Indonesian cuisine has a diverse variety of soups. Some Indonesian soups may be served as meals, while others are lighter. The Makassarese of South Sulawesi, Indonesia are known for preparing "hearty beef soups" that also use coconut and lemongrass as ingredients.
Generally Indonesian soups and stews are grouped into three major groups with numbers of variants in between.
- Soto refer to variety of Indonesian traditionally spiced meat soups, either in clear broth or in rich coconut milk-base soup, example includes soto ayam.
- Sayur refer to traditional vegetables stews, such as sayur asem and sayur lodeh.
- Sop or sup usually refer to soups derived from western influences, such as sop buntut.
This list includes soups that originated in Indonesia as well as those that are common in the country.
- Bakso – a meatball noodle soup. Meats used may include beef, pork, chicken, and mixtures of these meats. Additional ingredients often include bok choy, tofu, hard-boiled egg, fried shallots and wontons. It has been described as a national street food of Indonesia.
- Brenebon – red kidney bean soup, served in broth made from boiled pig's trotters, beef or chicken.
- Coto Makassar – Makassar beef soup, a traditional beef and offal soto variant from Makassar, South Sulawesi.
- Empal gentong – spicy beef offal soup specialty of Cirebon, West Java.
- Kaledo – a traditional spicy cow's trotters soup from Donggala regency, Central Sulawesi.
- Konro – spicy ribs soup specialty of Makassar, South Sulawesi.

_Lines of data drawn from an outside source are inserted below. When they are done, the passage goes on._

Computed values

1. ZrNbW4 (F-43m), Hf substituting for Zr, 1 in 4: r2SCAN meta-GGA substitution energy -0.1 eV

r2SCAN on r2SCAN+rVV10 geometries predicts that a Si atom (in C2H6ClSi; bonded to 2 C and Cl, and to Co of the surface) of reacted SiMe2Cl2 (split into C2H6ClSi (on Co) and Cl (on Co and Si)) on clean Si-Co-Si trilayer-terminated CoSi2(111) (at a coverage of 0.91/nm²) (remark: other products may be lower) has a Bader charge of Si (ground state) of 2.12 e, a Bader charge of Si (with the core hole, counting its charge) of 1.25 e and an adsorbate's gain of Bader electrons with the core hole (which overstates the charge transfer) of 0.91.
r2SCAN on r2SCAN+rVV10 geometries predicts that a surface Si atom (bonded to F and 2 N, and to F of the adsorbate; 0.4 Å below the adsorbate-free surface's top heavy atom) beside reacted F2 (split into F (on N) and F (on Si)) on β-Si3N4(0001) with 6.0 F and 6.0 NH per nm² (at a coverage of 0.67/nm²) (remark: other products may be lower) has a Bader charge of Si (ground state) of 3.18 e and a Bader charge of Si (with the core hole, counting its charge) of 3.30 e.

LiHgSeH (space group R-3m, no. 166) by PBEsol+D3(BJ) (remark: doubtful: it includes the strain energy of another functional's geometry) => energy of formation -0.29 eV/atom
Hf4IrZn3 (space group Pmmm) by HSE => energy of formation -0.40 eV/atom
Hf5AlC2 (space group P-6m2, no. 187) by rSCAN (remark: doubtful: it includes the strain energy of another functional's geometry) => energy of formation -0.70 eV/atom
1T-tin diselenide by r²SCAN+rVV10 => energy of formation -0.44 eV/atom; vs measured: formation enthalpy -124.7 kJ/mol (298 K)
Sc3CdIr4Rh4Al4 (space group P-43m, no. 215) by GGA-PBEsol => energy of formation -0.89 eV/atom
Cs2PdF3I (space group Amm2, no. 38) by GGA-PBEsol => energy of formation -1.90 eV/atom
LaY2O4I (space group P4/mmm) by MACE-MPA-0 (machine-learned potential) => energy of formation -3.29 eV/atom
Ge2SnSSe2 (space group C2, no. 5), C2 site ordering, fraction of unlike pairs = 50% by OFR2 (remark: doubtful: it includes the strain energy of another functional's geometry) => energy of formation -0.25 eV/atom
Cu2InSn (space group Pmmn, no. 59), starting from the P21/m structure by PET-OMat-S (machine-learned potential) => energy of formation 0.00 eV/atom
As4S3 (space group R-3m) by LDA (remark: doubtful: it includes the strain energy of another functional's geometry) => energy of formation -0.23 eV/atom
Pb4SSe2Te (space group R3m, no. 160) by GGA-PBEsol => energy of formation -0.50 eV/atom
RuMo2Si2 (space group C2/m, no. 12) by r²SCAN => energy of formation -0.26 eV/atom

1. silicon carbide (P3m1), Sb_{Si} (site 2 of 5), on 1 of 20 sublattice sites: DFT (PBEsol) a-axis length 3.109 Å, c-axis lattice parameter 12.70 Å, average bond length at the dopant site (4 nearest neighbors) 2.058 Å, ΔV_atom/V_atom 2.116 %
2. ordered GaSe0.5S0.5 (P-6m2), Cd_{Ga} (next to 1 Ga and 3 S), on 1 of 16 sublattice sites: PBE+D3(BJ) a-axis length 3.729 Å, c-axis lattice parameter 15.39 Å, average bond length at the dopant site (4 nearest neighbors) 2.519 Å, ΔV_atom/V_atom -0.022 %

Computed values

formula; space group; system; functional; remark; result
IrRhZnSi; #216; -; r2SCAN; -; "density of states within about 0.2 eV of the Fermi energy 0.436 states/eV per atom; average vF 4.081 10⁵ m/s"
Co2Pt2Ni5; #12; (100) surface plane, 10.2 Å film; HSE06; -; "density of states within about 0.2 eV of the Fermi energy 0.238 states/eV per atom; spin polarisation near the Fermi level -19.01 %; largest local spin magnetic moment μ_spin 2.338 Bohr magnetons"
Rh2Ge; -; slab cut parallel to the (100) plane, about 11 Å thick, with Ir for the outermost Rh; HSE06; -; density of states within about 0.2 eV of the Fermi energy 0.498 states/eV per atom
La5CS4; I4/m; (110) surface, 19.3 Å film; optB88-vdW; -; density of states within about 0.2 eV of the Fermi energy 0.406 states/eV per atom
ZrMoN2; #62; (010) surface plane, 7.6 Å film; vdW-DF3-opt2; -; density of states within about 0.2 eV of the Fermi energy 0.444 states/eV per atom
BaPt2InSn; P21/m; (010) surface, 4.7 Å film; r²SCAN+SOC; -; density of states within about 0.2 eV of the Fermi energy 0.465 states/eV per atom
CaScCu2Ga2; #164; (11-20) surface plane, 8.6 Å film; PBEsol; -; density of states within about 0.2 eV of the Fermi energy 0.797 states/eV per atom
TiNbCAs; #164; (11-20) surface plane, 8.1 Å film; MS0; -; density of states within about 0.2 eV of the Fermi energy 0.335 states/eV per atom
Ti4SnN2O; #187; (11-20) surface plane, 4.6 Å film; LDA; -; density of states within about 0.2 eV of the Fermi energy 0.778 states/eV per atom
NbWMo; #107; (100) surface plane, 11.1 Å film; HSE06; -; density of states within about 0.2 eV of the Fermi energy 0.608 states/eV per atom
Pd2Bi; #36; (010) surface plane, 18.2 Å film; HSE03; -; density of states within about 0.2 eV of the Fermi energy 0.344 states/eV per atom
Ba2CaNbO6; C2/m; -; LDA; -; density of states within about 0.2 eV of the Fermi energy 0.924 states/eV per atom
YbHg2; -; slab cut parallel to the (11-20) plane, about 10 Å thick; PBEsol; doubtful; density of states within about 0.2 eV of the Fermi energy 1.360 states/eV per atom
RuRh4Pt4; #139; -; r²SCAN+SOC; -; density of states within about 0.2 eV of the Fermi energy 1.442 states/eV per atom
Y5Pd4In; #123; -; rev-vdW-DF2; -; density of states within about 0.2 eV of the Fermi energy 0.622 states/eV per atom
WZnAl2; #119; -; HSEsol; -; density of states within about 0.2 eV of the Fermi energy 0.088 states/eV per atom
Ti3Ni3GeSi2; #189; (10-10) surface plane, 21.0 Å film; PBEsol; -; density of states within about 0.2 eV of the Fermi energy 0.710 states/eV per atom
In2Te; P-3m1; (0001) surface, 11.0 Å film; WC; -; density of states within about 0.2 eV of the Fermi energy 0.394 states/eV per atom
Co2Pt2NiAl; #99; (110) surface plane, 3.8 Å film; HSE03; -; "density of states within about 0.2 eV of the Fermi energy 0.296 states/eV per atom; largest local spin magnetic moment μ_spin 2.586 Bohr magnetons"
RhZn2Al6; #189; (10-10) surface plane, 12.3 Å film; PBEsol; -; density of states within about 0.2 eV of the Fermi energy 0.383 states/eV per atom
SrNi2In2; #12; -; HISS; -; density of states within about 0.2 eV of the Fermi energy 0.417 states/eV per atom
TiSi2-type TiGe2; -; -; LDA; -; density of states within about 0.2 eV of the Fermi energy 0.342 states/eV per atom
MgTi2Nb; P4/mmm; (110) surface, 11.7 Å film; PBEsol; -; density of states within about 0.2 eV of the Fermi energy 1.330 states/eV per atom
Nb4ZnSi; #124; (101) surface plane, 3.9 Å film; r2SCAN; -; density of states within about 0.2 eV of the Fermi energy 0.675 states/eV per atom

Within rVV10, ordered In0.25Al0.25Ga0.5Te0.25Se0.75 (No. 8) (+0.8% (100) biaxial strain) is found to have a mean atomic volume of 29 Å^3/atom. AlGa3N2As2 (P3m1) was studied in DFT (r2SCAN) (remark: without LO-TO splitting), where its highest-frequency Γ mode without LO–TO splitting equals 637 1/cm. Within DFT (r2SCAN), BaSeBr (No. 71) is found to have a density of 4.426 g cm⁻³, a nearest-neighbor distance averaged over all atoms of 2.993 Å, an a of 4.647 Å, a b of 6.186 Å, a c-axis length of 15.46 Å and a mean bond length between the Br site and its 4 nearest neighbours of 3.299 Å. Within DFT (r2SCAN), ScPtCu (No. 107) is found to have an electronic DOS in a window of about ±0.2 eV centered on the Fermi energy of 0.497 states/eV per atom, an average band velocity magnitude at E_F of 4.585 10⁵ m/s, a direction-averaged Drude plasma frequency of 4.534 eV, a basal-plane Drude plasma energy ħω_p of 4.380 eV, a free-carrier plasma energy in the c direction of 4.826 eV and an orientation-averaged ρλ product of 12.50 10⁻¹⁶ Ω m². V2Cr3 (I4/mmm) (+0.5% biaxial strain in the (110) plane) was studied in MACE-MPA-0 (machine-learned potential) (remark: without LO-TO splitting), where its highest-frequency Γ mode without LO–TO splitting equals 310 1/cm. BaAlZn2Ga2 (P-3m1) was studied in DFT-PBEsol (remark: doubtful), where its electronic DOS in a window of about ±0.2 eV centered on the Fermi energy equals 0.459 states/eV per atom. Within PET-OMat-S+D3(BJ) (machine-learned potential), InSbS3 (Cmc21) (-2.4% uniaxial strain along [010]) (remark: without LO-TO splitting) is found to have a highest-frequency Γ mode without LO–TO splitting of 316 1/cm. Within DFT-PBEsol, KZrAsO5 (No. 15) is found to have a lowest zone-centre optic mode frequency (negative when imaginary) of 69.46 1/cm, an average ε_∞ of 3.667 and a directionally averaged long-wavelength refractive index of 1.915.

1. Mo$_{3}$OsPt$_{2}$(001) surface [No. 11]: r2SCAN adsorption energy of H2O by r2SCAN -0.62 eV, adsorption energy of NH3 by r2SCAN -1.13 eV, adsorption energy of H2O less that of NH3 by r2SCAN 0.50 eV
2. KO$_{5}$Sc$_{3}$(100) surface [No. 62]: r2SCAN adsorption energy of H2O by r2SCAN -0.96 eV
3. GeW(001) surface [No. 129], slab: large: r2SCAN adsorption energy of H2O by r2SCAN -0.17 eV, adsorption energy of NH3 by r2SCAN -0.35 eV, adsorption energy of H2O less that of NH3 by r2SCAN 0.19 eV
4. MoOsB4 [Pmma], (001) surface, slab: large: r2SCAN adsorption energy of H2O by r2SCAN -0.43 eV, adsorption energy of NH3 by r2SCAN -1.17 eV, adsorption energy of H2O less that of NH3 by r2SCAN 0.75 eV
5. Ni9Si2As [Cmmm]: r2SCAN adsorption energy of H2O by r2SCAN -0.38 eV, adsorption energy of NH3 by r2SCAN -0.88 eV, adsorption energy of H2O less that of NH3 by r2SCAN 0.50 eV
6. Cu$_{11}$P$_{16}$S$_{8}$Ti$_{16}$(0001) surface [No. 164], slab: large: r2SCAN adsorption energy of H2O by r2SCAN -0.79 eV
7. Cu6InO8 [Fm-3m], (110) surface, slab: large: r2SCAN adsorption energy of H2O by r2SCAN -1.28 eV, adsorption energy of NH3 by r2SCAN -1.46 eV, adsorption energy of H2O less that of NH3 by r2SCAN 0.18 eV
8. K$_{2}$MgO$_{4}$Sn(100) surface [No. 82]: r2SCAN adsorption energy of H2O by r2SCAN -1.28 eV
9. Ag$_{8}$Al(301) surface [No. 139]: r2SCAN adsorption energy of H2O by r2SCAN -0.34 eV, adsorption energy of NH3 by r2SCAN -0.65 eV, adsorption energy of H2O less that of NH3 by r2SCAN 0.31 eV
10. BCo$_{12}$Ir$_{12}$Mn$_{2}$(0001) surface [No. 143], slab: large: r2SCAN adsorption energy of H2O by r2SCAN -0.62 eV, adsorption energy of NH3 by r2SCAN -1.02 eV, adsorption energy of H2O less that of NH3 by r2SCAN 0.40 eV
1. CaMnO2 (P4/mmm), spins up-up-down-down: optPBE-vdW magnetic moment 0.00 μ_B/atom
2. Ta3NbW2C3 (P3m1), P3m1 order with 0% unlike pairs: HSE06 density of electronic states g(E) within roughly 0.4 eV on either side of the Fermi level 0.285 states/eV per atom
3. Cu2GeSTe2 (Imm2), +0.75% shear strain between [100] and [010]: PET-OMat-S (machine-learned potential) elastic strain energy 0.109 meV atom⁻¹, shear component of the stress tensor 0.133 GPa
4. RbMg₃CdP₃ (Pmm2): PBEsol calculated band-gap energy 1.13 eV
5. Ag2CuIn2 (C2/m): r2SCAN shortest Cu–neighbor distance in the first coordination shell 2.674 angstrom, maximum first-shell bond length around copper 2.720 angstrom
6. PbO2 (I41/amd), +3% biaxial strain in the (100) plane: HSEsol average volume per atom 15.9 Å^3/atom [observed: unstrained PbO2 (P42/mnm): volume 13.87 Å³/atom (diffraction)]
7. BaCuSeF (P4/nmm): PBEsol hole effective mass (harmonic mean over directions) 0.648 mₑ
8. Sr₂AgO₂Br (R3̄m): PBEsol median of the optical transition energies 7.096 eV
Simulation summary

With HSE06 hybrid DFT, we obtain for rhombohedral Zn2GeO4 a calculated minimum vertical gap between the valence and conduction bands of 4.07 eV. In experiments on it, the band gap is 4.9 eV (300 K).
With HSE06 hybrid DFT, we obtain for CsZnSb (space group I4/mmm) a calculated minimum vertical gap between the valence and conduction bands of 1.49 eV and a calculated fundamental gap including spin–orbit effects of 1.13 eV.
With HSE06 hybrid DFT, we obtain for Cs28HgZn7P14 (space group R3) a calculated minimum vertical gap between the valence and conduction bands of 1.59 eV, a calculated fundamental gap including spin–orbit effects of 1.46 eV, a mass density of 3.57 g/cm³ and an E_compound − E_competing phases of 25 meV per atom.
With HSE06 hybrid DFT, we obtain for TiGeO4 (space group Cmmm) a calculated minimum vertical gap between the valence and conduction bands of 2.90 eV and a calculated fundamental gap including spin–orbit effects of 2.90 eV.
With HSE06 hybrid DFT, we obtain for Na2TaNbO4 (space group P-3m1) a calculated minimum vertical gap between the valence and conduction bands of 2.16 eV.
Calculations on CdAu2SiS4 (space group I-42d) with r2SCANh yield a calculated minimum vertical gap between the valence and conduction bands of 3.63 eV, a calculated fundamental gap including spin–orbit effects of 3.31 eV, a mass density of 5.05 g/cm³ and an E_compound − E_competing phases of 99 meV per atom.
With HSE06 hybrid DFT, we obtain for NaVMo2Se6 (space group P63/mcm) a calculated minimum vertical gap between the valence and conduction bands of 1.41 eV.
With HSE06 hybrid DFT, we obtain for α-NaAlO2 a calculated minimum vertical gap between the valence and conduction bands of 6.90 eV.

- Opor ayam – prepared with the main ingredients of chicken cooked in coconut milk. It is especially common in Central Java. Many additional ingredients are used.
- Pallubasa – spicy beef or buffalo soup specialty of Makassar, South Sulawesi.
- Rawon – a beef stew in black keluak soup that originated from East Java
- Sop buntut – Sop buntut is an Indonesian oxtail soup.
- Sop ayam – Sop ayam is an Indonesian chicken soup with vegetables.
- Sop Iga – Sop Iga is an indonesian cow rib soup with celery, tomato, and carrot.
- Sayur asem – uses tamarind as a main ingredient, along with vegetables, chayote, bilimbi and melinjo
- Sayur bayam or sayur bening – spinach and corn in clear soup flavoured with temu kunci.
- Sayur lodeh – vegetables in coconut milk soup.
- Sayur sop – vegetables soup (common beans, carrot, cabbages, potato, celery, cauliflower, fried shallots), in chicken broth soup, often includes diced chicken.
- Sop kambing – prepared with goat meat, tomato, celery, spring onion, ginger, candlenut and lime leaf, its broth is yellow in color.
- Sop saudara – a spicy beef soup contains bits of beef and offals (usually fried cow's lungs), rice vermicelli, perkedel (fried potato patty) and hard boiled egg. The spices includes garlic, shallot, candlenut, coriander, caraway, ginger, galangal, lime leaf, lemongrass, nutmeg and cinnamon. Garnishing include chopped scallion and bawang goreng (crispy fried shallot).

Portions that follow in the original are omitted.